Feb. 28, 2004: When 18-year-old Nikhil Neelkantan of Newark got his

driver's license, the first place he drove was the Hindu Temple in

Hockessin for reflection and prayer. Since then, he has gone to the

temple every week, surprising his father, Neel, who emigrated from

India 35 years ago.

 

"When we grew up in India, the first thing you did when you got

something was you go and pray," said Neel Neelkantan, who said he

didn't expect his son to do the same in the United States.

Neelkantan said he was surprised that his son has embraced a

tradition that is common in India, but not here.

 

Nikhil Neelkantan is one of thousands of young Indian-Americans in

Delaware trying to balance the customs of their South Asian homeland

with the vastly different modern culture of America.

 

While many young Indian-Americans were once quick to shed time-

honored traditions of India for American ways, more are now

increasingly achieving a balance between their two worlds, in large

part because of the recent explosion of Indian pop culture in

America.

 

The British film "Bend It Like Beckham," which showcased an Indian

family's struggle between tradition and acceptance, scored big with

American audiences. And Indian movies such as "Laagan" and "Monsoon

Wedding" have been hits in the United States, clearing the way for

India's movie industry, known as Bollywood, to export more such

films to the West.

 

Artists such as Jay-Z, Missy Elliott and Timbaland have combined

their hip-hop styles with Indian beats to make Top 40 music that is

striking a chord.

 

Suddenly, being Indian is "hip," teens and experts said.

 

"There's something about Indian movies and Indian music that gives

me a feeling I don't get from American music," said Shalini

Neelkantan, Nikhil's twin sister. "I feel proud of being Indian."

 

Local high schools and colleges such as the University of Delaware

host dances where Bhangra, folk music with contemporary beats that

originated in Punjab, ring through the halls. On weekends, young

Indian-Americans can watch Indian music videos and movies on a local

cable channel and listen to popular Hindi songs during Raga, a two-

hour program on the UD radio station.

 

S. Mitra Kalita, author of "Suburban Sahibs," a book examining the

impact of Indian immigration on New Jersey, said the desire of young

Indian-Americans to connect with their Indian culture has a lot to

do with Indian influences in American pop culture.

 

"It's not a coincidence that being Indian is suddenly en vogue,"

Kalita said.

 

Indian-Americans are one of the fastest growing ethnic groups in the

country, increasing from 800,000 in 1990 to roughly 1.9 million

today. The Indian-American population in Delaware has nearly tripled

in the last decade, up from 2,200 in 1990 to nearly 6,000 in 2003,

with most living in the northern part of New Castle County,

according to census data.

 

Several Indian restaurants and grocery stores have opened in the

county. The Hindu Temple in Hockessin opened in 2001, becoming a

social and cultural gathering place for many Indian-Americans.

 

Indians also are among the most affluent of any ethnic group, with a

median income of about $62,000 a year, compared with the U.S.

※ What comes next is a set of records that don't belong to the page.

Q: What does PET-MAD-S 1.6 (machine-learned potential) give for CsCd4N2As [P4/mmm]?
A: The incompressibility is 42 GPa.

Experiment gives unstrained In2Te3 (F-43m) a band gap of 1.2 eV.
Q: What does HSE06+D3 give for In2Te3 [Cmc21] (+0.5% biaxial strain in the (001) plane)?
A: The calculated VBM–CBM gap is 0.8 eV.

Task: estimate the MACE-MPA-0 (machine-learned potential) result for KNaMnCl6 [P312, No. 149] (remark: without LO-TO splitting).
Answer: top zone-centre optical mode 309 cm-1

Task: estimate the optPBE-vdW result for MnFe3Co2Ni2 [Amm2, No. 38] (at 10 GPa).
Answer: calculated VBM–CBM gap 0.0 eV

Task: estimate the DD-PBE0 result for C10H6Cl2N4 [P-1, No. 2].
Answer: calculated minimum direct band gap 3.819 eV

Task: estimate the DFT (r2SCAN) result for YWO4 [I4_1/a, No. 88].
Answer: density of states within about 0.4 eV of the Fermi energy 0.488 states/eV per atom

Q: What does hybrid DFT (HSE06) give for Zr3AlO [Cmcm, No. 63]?
A: The calculated VBM–CBM gap is 0.0 eV.

Q: What does MACE-MPA-0 (machine-learned potential) give for ZnHfNbC [P2/m]?
A: The incompressibility is 124 GPa.

Task: estimate the SCAN result for InAlO3 [R3c, No. 161] (-1.5% biaxial strain in the (0001) plane).
Answer: hole eff. mass (directional harmonic avg.) 2.148 m₀, E_strained − E_unstrained 8.394 meV per atom and avg. in-plane stress (+ = tension) -8.108 GPa

Task: estimate the DFT-PBEsol result for SrMnZnP [P4/nmm].
Answer: calculated VBM–CBM gap 0.0 eV

As measured, VSi2 (P6422) has a C33 of 422.3 GPa (experimental value quoted from Chu et al. 1996), a C44 of 135.7 GPa (experimental value quoted from Chu et al. 1996), a Poisson's ratio of 0.158 (single crystal, Hill average of measured single-crystal elastic constants), a longitudinal speed of sound of 8.757 km/s (ultrasonic), a transverse speed of sound of 5.535 km/s (ultrasonic) and a Debye temperature of 665 K (calorimetric, low-temperature specific heat).
Task: estimate the DFT-PBEsol result for C40 VSi2.
Answer: elastic stiffness coefficient c33 467.4 GPa, elastic stiffness coefficient c44 140.1 GPa, νH 0.172, isotropic aggregate VP 9.145 km s⁻¹, S-wave velocity of the polycrystalline material 5.753 km s⁻¹ and Debye characteristic temperature from elastic data 813.5 K

Q: What does rVV10 give for InSb5Te9 [P3m1, No. 156]?
A: The elastic stiffness coefficient c11 is 58.85 GPa, the elastic stiffness coefficient c12 is 30.42 GPa, the elastic stiffness coefficient c13 is 24.78 GPa, the elastic stiffness coefficient c33 is 42.25 GPa and the elastic stiffness coefficient c44 is 0.63 GPa.

Experiment gives unstrained SrMnSb2 (orthorhombic Pnma) an ordered moment of 4 μB (single crystal, for Mn, 80 K, single-crystal neutron diffraction).
Task: estimate the DFT (r2SCAN) result for SrMnSb2 [P4/nmm] (+1.5% biaxial strain in the (001) plane, other dimensions held).
Answer: maximum site-projected spin moment 4.298 μB, E_strained − E_unstrained 4.538 meV per atom and avg. in-plane stress (+ = tension) 1.650 GPa

Q: What does SevenNet-l3i5+D3(BJ) (machine-learned potential) give for Ba2AlNbO6 [Fm-3m, No. 225] (remark: without LO-TO splitting)?
A: The top zone-centre optical mode is 750 cm-1.

Q: What does DFT (r2SCAN) give for Ca2AlTaO6 [Fm-3m, No. 225]?
A: The median photon energy of the optical transitions is 8.680 eV.

Q: What does LAK give for Hf4GaS8 [F-43m] (remark: doubtful: it includes the strain energy of another functional's geometry)?
A: The formation energy per atom is -1.6 eV per atom.

Q: What does hybrid DFT (HSE06) give for ordered Mg0.5Zn0.5S [Cc, No. 9]?
A: The calculated VBM–CBM gap is 3.9 eV.

Task: estimate the r2SCAN+D3(BJ) result for Sn2Ta2SSe7 [P3m1, No. 156] (+1.6% biaxial strain in the (0001) plane).
Answer: atomic volume 24 Å3/atom

Q: What does optB86b-vdW give for ZnSnS [P21/m] (on the lattice of HgSnS)?
A: The density of states within about 0.2 eV of the Fermi energy is 0.239 states/eV per atom.

Q: What does DFT-PBEsol give for Mg2LiAlSe4 [I-42m, No. 121]?
A: The hole eff. mass (directional harmonic avg.) is 0.622 m₀, the Voigt–Reuss–Hill shear modulus is 15.74 GPa, the isotropic Young's modulus in the Voigt–Reuss–Hill (VRH) scheme is 42.10 GPa, the elastic stiffness coefficient c11 is 56.54 GPa and the elastic stiffness coefficient c12 is 33.62 GPa.

Task: estimate the HSEsol result for CoAl2SeO8 [Cmmm, No. 65] (on the lattice of CoAl2TeO8).
Answer: total magnetic moment per atom 0.1 Bohr magnetons per atom

Q: What does hybrid DFT (HSE06) give for Y3PdNiCuAl3 [P-6, No. 174]?
A: The incompressibility is 90 GPa.

Task: estimate the PET-OMAD-S (machine-learned potential) result for CaMg2BN3 [I4/mmm].
Answer: lowest zone-centre optic mode frequency (negative when imaginary) 127.7 cm-1

Task: estimate the MACE-MPA-0 (machine-learned potential) result for MgY2SiO6 [R-3, No. 148].
Answer: Voigt–Reuss–Hill shear modulus 75.44 GPa, isotropic Young's modulus in the Voigt–Reuss–Hill (VRH) scheme 193.9 GPa, elastic stiffness coefficient c11 287.8 GPa, elastic stiffness coefficient c12 105.6 GPa, elastic stiffness coefficient c13 61.23 GPa and elastic stiffness coefficient c33 320.4 GPa

Task: estimate the HISS+SOC result for Cr6C5 [C2/m, No. 12].
Answer: density of states within about 0.4 eV of the Fermi energy 0.322 states/eV per atom

Task: estimate the SevenNet-l3i5 (machine-learned potential) result for CrRu2Ni9 [P4/mmm, No. 123].
Answer: atomic volume 11 Å3/atom

Measurements on unstrained BaO (NaCl type, Fm-3m) find a smallest direct gap of 3.98 eV (single crystal, 2 K, direct gap at X point).
Q: What does hybrid DFT (HSE06) give for NiAs-type BaO [P63/mmc] (-1.6% biaxial strain in the (11-20) plane)?
A: The calculated minimum direct band gap is 3.833 eV, the median photon energy of the optical transitions is 9.628 eV, the E_strained − E_unstrained is 4.716 meV per atom and the avg. in-plane stress (+ = tension) is -2.209 GPa.

Task: estimate the DFT (LDA) result for TlInB2O6 [R-3, No. 148] (-1% biaxial strain in the (11-20) plane).
Answer: me* 0.47 m₀

Task: estimate the r2SCAN+D3(BJ) result for Hf2TiSe6 [C2/m, No. 12].
Answer: formation energy per atom -1.5 eV per atom

Task: estimate the r2SCAN-L result for Cr3AgSe8 [C2/m] (no spin).
Answer: density of states within about 0.4 eV of the Fermi energy 0.772 states/eV per atom

Measurements on SiC (P63mc) find a band gap of 2.86 eV (8H, indirect, exciton gap).
Q: What does evGW0@r2SCAN give for 8H-SiC [P6_3mc, No. 186]?
A: The calculated VBM–CBM gap is 2.7 eV.

Q: What does DFT (r2SCAN) give for CrSn [P2_13, No. 198] (remark: not the ground state)?
A: The density of states within about 0.2 eV of the Fermi energy is 0.748 states/eV per atom, the spin polarisation of the electronic states near the Fermi level is -27.31 % and the maximum site-projected spin moment is 3.584 μB.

average of $38,000, according to the census.

 

That affluence means many young Indian-Americans have the

opportunity to travel to India and learn about their heritage

firsthand.

 

Manjul Asthana, a Newark psychologist who heads the Indo-American

Association of Delaware youth group, said the more exposure young

people have to their culture, the more pride they will take in it.

 

Asthana, who has lived in Delaware since 1973, recalled that in the

late 1980s and early 1990s, her daughter, Shivika, and other young

Indians would shy away from their heritage because they wanted to be

accepted as Americans.

 

"They didn't want to be seen as different," Asthana said.

 

The desire of young Indian-Americans to be accepted as Americans

often clashed with their parents' goal of maintaining Indian

traditions. Indian parents were less likely to allow their children

to participate in activities considered American, recalled Shivika.

 

A former member of the rock group, Papas Fritas, Shivika Asthana,

30, said as a teen she would sneak out for dates and parties.

 

She said her parents didn't allow her to participate in sleepovers

with friends, and she had to take Indian dance lessons and learn to

play the sitar, an Indian string instrument.

 

"My life centered around the Indian community," Shivika recalled. "I

wasn't trying to do that. It happened by default."

 

She said her parents wanted her to have an arranged marriage, a

tradition in India, and get a professional job. She joined a rock

band, instead. "It took my parents a little convincing, but they

accepted it," she said.

 

Her band, which broke up two years ago, released three CDs and had

one of their songs played in a TV commercial. Shivika is now a

freelance Web developer in Boston.

 

Better educational and economic opportunities are the reasons many

Indians immigrated to the United States beginning in the late 1960s.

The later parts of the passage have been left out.